• TASK ITEM
For every line in the entries that contains "next", show the whole line.

BEGIN MATERIALS PROVIDED

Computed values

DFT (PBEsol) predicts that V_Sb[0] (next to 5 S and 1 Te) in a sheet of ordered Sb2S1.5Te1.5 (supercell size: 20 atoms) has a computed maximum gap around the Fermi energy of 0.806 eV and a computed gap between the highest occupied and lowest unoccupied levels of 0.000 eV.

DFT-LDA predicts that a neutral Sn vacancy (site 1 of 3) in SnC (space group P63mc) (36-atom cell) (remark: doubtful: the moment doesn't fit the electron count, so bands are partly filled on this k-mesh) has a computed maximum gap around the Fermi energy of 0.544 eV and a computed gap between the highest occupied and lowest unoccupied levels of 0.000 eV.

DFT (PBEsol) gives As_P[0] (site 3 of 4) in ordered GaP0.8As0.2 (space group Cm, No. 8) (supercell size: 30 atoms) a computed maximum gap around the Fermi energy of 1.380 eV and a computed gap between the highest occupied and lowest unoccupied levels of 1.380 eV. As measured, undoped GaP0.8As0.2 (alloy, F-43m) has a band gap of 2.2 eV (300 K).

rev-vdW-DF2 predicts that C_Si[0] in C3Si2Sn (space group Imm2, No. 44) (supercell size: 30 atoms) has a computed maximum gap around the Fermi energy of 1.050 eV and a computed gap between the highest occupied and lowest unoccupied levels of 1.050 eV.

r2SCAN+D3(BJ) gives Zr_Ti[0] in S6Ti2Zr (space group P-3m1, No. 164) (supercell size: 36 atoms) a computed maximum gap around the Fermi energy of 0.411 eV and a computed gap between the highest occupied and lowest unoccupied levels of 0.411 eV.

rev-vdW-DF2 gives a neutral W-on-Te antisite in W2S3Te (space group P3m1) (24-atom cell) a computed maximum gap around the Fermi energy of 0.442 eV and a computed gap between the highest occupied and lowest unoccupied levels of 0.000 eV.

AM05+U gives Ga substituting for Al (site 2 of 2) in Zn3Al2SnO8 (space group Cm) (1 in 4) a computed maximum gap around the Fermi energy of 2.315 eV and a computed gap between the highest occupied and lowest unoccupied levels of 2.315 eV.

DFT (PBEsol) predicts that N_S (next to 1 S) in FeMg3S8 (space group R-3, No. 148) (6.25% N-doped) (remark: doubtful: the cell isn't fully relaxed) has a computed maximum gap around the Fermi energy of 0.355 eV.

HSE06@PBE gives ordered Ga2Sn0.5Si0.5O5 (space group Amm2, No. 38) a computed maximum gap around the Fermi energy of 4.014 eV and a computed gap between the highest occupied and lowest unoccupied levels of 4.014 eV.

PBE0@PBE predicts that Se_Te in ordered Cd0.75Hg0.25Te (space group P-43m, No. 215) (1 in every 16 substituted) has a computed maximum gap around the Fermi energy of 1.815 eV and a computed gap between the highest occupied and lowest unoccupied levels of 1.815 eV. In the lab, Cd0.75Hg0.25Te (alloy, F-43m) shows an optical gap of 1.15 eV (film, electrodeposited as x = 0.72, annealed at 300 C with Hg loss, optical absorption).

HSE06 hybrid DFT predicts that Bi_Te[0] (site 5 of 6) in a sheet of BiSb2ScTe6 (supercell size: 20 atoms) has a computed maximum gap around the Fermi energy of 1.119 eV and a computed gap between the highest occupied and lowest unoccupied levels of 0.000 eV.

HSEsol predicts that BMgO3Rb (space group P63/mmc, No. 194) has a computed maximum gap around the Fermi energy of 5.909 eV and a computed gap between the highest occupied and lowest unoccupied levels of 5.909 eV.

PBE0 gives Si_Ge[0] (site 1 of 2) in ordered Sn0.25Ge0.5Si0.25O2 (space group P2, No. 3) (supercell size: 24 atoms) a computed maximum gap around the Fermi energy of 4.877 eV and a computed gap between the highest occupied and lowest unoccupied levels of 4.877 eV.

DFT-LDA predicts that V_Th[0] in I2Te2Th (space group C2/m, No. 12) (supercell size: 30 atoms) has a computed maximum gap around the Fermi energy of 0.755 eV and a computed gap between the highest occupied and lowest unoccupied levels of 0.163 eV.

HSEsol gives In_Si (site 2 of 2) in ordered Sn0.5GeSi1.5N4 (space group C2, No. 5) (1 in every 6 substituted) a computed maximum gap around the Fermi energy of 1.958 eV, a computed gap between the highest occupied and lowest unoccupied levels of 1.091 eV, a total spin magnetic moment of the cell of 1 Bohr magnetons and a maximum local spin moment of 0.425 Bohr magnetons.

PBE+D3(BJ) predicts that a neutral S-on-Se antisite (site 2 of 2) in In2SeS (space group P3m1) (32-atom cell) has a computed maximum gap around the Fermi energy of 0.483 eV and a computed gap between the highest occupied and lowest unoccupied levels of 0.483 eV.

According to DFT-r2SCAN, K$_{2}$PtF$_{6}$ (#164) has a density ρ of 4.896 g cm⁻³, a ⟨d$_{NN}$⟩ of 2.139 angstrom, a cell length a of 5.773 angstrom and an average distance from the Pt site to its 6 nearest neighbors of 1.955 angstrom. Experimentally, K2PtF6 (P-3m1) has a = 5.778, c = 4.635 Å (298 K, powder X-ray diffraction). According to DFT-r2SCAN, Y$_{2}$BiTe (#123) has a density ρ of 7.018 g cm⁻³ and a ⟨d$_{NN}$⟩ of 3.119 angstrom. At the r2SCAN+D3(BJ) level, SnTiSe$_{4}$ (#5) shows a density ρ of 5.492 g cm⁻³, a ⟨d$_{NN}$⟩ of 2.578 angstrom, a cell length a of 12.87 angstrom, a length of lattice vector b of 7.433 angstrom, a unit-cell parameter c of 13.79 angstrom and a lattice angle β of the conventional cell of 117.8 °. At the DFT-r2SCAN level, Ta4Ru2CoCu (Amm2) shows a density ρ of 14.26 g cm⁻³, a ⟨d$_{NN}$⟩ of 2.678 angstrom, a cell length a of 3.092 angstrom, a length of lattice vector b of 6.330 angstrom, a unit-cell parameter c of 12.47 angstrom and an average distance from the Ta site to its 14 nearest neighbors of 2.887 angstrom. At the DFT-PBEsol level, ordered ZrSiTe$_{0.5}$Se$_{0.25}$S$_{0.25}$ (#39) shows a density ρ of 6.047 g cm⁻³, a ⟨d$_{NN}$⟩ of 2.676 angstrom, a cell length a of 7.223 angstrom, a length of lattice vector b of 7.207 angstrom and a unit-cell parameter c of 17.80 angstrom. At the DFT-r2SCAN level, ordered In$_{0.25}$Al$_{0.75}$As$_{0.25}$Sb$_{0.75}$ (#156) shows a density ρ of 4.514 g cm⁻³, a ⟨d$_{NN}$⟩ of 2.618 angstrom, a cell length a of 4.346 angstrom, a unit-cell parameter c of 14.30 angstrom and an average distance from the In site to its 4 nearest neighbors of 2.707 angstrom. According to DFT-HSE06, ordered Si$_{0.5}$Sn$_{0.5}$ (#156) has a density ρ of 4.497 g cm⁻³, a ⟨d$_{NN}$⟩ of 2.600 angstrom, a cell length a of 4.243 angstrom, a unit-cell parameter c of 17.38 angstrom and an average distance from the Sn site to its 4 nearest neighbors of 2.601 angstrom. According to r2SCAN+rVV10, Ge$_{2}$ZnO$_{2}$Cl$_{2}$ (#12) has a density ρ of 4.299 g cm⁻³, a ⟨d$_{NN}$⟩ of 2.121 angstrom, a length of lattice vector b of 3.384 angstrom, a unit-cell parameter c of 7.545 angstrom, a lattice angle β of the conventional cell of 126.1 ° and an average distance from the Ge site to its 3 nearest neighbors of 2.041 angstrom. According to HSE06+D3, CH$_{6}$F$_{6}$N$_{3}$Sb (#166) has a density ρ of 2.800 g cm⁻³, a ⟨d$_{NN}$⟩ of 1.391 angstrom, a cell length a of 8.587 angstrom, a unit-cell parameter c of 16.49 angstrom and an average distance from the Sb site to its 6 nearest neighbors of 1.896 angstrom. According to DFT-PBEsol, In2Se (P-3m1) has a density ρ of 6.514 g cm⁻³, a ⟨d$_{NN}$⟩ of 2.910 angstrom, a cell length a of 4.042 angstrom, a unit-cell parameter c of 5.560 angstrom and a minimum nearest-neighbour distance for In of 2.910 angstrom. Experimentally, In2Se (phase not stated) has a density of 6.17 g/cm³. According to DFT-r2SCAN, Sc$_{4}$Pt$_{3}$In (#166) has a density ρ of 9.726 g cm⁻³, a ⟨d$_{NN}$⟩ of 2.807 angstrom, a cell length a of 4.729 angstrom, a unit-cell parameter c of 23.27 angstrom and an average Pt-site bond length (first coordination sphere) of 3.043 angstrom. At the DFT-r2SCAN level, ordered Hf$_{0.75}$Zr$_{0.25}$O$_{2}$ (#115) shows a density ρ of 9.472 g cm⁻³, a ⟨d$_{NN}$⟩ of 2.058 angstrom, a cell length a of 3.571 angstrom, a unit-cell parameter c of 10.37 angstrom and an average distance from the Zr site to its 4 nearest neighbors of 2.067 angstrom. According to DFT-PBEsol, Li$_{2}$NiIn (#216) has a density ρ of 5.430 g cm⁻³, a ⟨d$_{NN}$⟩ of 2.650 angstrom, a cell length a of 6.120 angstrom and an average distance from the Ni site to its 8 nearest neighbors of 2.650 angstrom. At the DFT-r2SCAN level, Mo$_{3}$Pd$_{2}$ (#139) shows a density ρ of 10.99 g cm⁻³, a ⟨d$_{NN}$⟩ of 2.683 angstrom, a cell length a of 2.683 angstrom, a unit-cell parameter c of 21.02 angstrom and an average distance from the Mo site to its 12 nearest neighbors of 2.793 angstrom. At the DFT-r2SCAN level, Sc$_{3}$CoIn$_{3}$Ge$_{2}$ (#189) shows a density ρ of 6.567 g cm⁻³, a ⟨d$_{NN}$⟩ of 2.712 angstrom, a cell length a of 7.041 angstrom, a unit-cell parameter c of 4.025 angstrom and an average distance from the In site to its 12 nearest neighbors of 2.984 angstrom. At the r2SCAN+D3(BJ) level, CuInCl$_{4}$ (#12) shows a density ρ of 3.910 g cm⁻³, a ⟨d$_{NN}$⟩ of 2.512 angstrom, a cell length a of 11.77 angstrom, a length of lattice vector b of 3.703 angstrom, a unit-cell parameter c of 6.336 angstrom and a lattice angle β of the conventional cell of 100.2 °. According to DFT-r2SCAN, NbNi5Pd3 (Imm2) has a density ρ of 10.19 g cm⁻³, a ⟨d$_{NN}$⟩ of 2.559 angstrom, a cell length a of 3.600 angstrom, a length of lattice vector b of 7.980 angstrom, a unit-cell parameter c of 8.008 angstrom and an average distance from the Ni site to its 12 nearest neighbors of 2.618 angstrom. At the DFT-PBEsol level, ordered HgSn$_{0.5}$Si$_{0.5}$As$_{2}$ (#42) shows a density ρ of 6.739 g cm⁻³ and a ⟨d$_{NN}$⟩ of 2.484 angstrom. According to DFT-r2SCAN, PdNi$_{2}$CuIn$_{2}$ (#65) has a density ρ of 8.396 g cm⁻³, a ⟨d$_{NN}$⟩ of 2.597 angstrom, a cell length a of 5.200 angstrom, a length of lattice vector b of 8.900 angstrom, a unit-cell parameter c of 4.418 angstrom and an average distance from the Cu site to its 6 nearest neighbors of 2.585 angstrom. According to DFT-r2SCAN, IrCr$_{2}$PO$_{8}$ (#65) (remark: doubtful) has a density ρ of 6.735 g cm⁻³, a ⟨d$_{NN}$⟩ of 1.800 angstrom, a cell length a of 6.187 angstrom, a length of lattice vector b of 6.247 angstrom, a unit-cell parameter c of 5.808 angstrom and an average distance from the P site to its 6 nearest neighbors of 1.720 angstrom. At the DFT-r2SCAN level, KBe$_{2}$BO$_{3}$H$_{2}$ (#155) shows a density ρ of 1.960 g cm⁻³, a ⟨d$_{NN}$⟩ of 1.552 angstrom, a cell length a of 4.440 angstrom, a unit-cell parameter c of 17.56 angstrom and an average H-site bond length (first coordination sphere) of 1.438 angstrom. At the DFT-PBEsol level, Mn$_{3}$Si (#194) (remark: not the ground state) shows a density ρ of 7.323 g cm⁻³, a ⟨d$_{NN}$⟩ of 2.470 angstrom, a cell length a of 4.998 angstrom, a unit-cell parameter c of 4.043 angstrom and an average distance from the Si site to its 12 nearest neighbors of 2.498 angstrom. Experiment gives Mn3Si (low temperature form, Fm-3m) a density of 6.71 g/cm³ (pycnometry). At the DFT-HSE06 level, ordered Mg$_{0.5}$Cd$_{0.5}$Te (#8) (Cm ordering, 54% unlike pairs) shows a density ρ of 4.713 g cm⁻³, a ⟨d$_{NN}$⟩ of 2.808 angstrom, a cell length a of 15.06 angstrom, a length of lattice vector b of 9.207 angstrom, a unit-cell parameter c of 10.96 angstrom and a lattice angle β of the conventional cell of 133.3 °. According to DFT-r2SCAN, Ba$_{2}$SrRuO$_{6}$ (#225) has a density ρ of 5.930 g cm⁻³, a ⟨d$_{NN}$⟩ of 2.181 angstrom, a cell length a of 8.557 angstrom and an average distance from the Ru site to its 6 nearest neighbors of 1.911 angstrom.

END MATERIALS PROVIDED

• RESPONSE TO THIS TASK
DFT (PBEsol) predicts that V_Sb[0] (next to 5 S and 1 Te) in a sheet of ordered Sb2S1.5Te1.5 (supercell size: 20 atoms) has a computed maximum gap around the Fermi energy of 0.806 eV and a computed gap between the highest occupied and lowest unoccupied levels of 0.000 eV.
DFT (PBEsol) predicts that N_S (next to 1 S) in FeMg3S8 (space group R-3, No. 148) (6.25% N-doped) (remark: doubtful: the cell isn't fully relaxed) has a computed maximum gap around the Fermi energy of 0.355 eV.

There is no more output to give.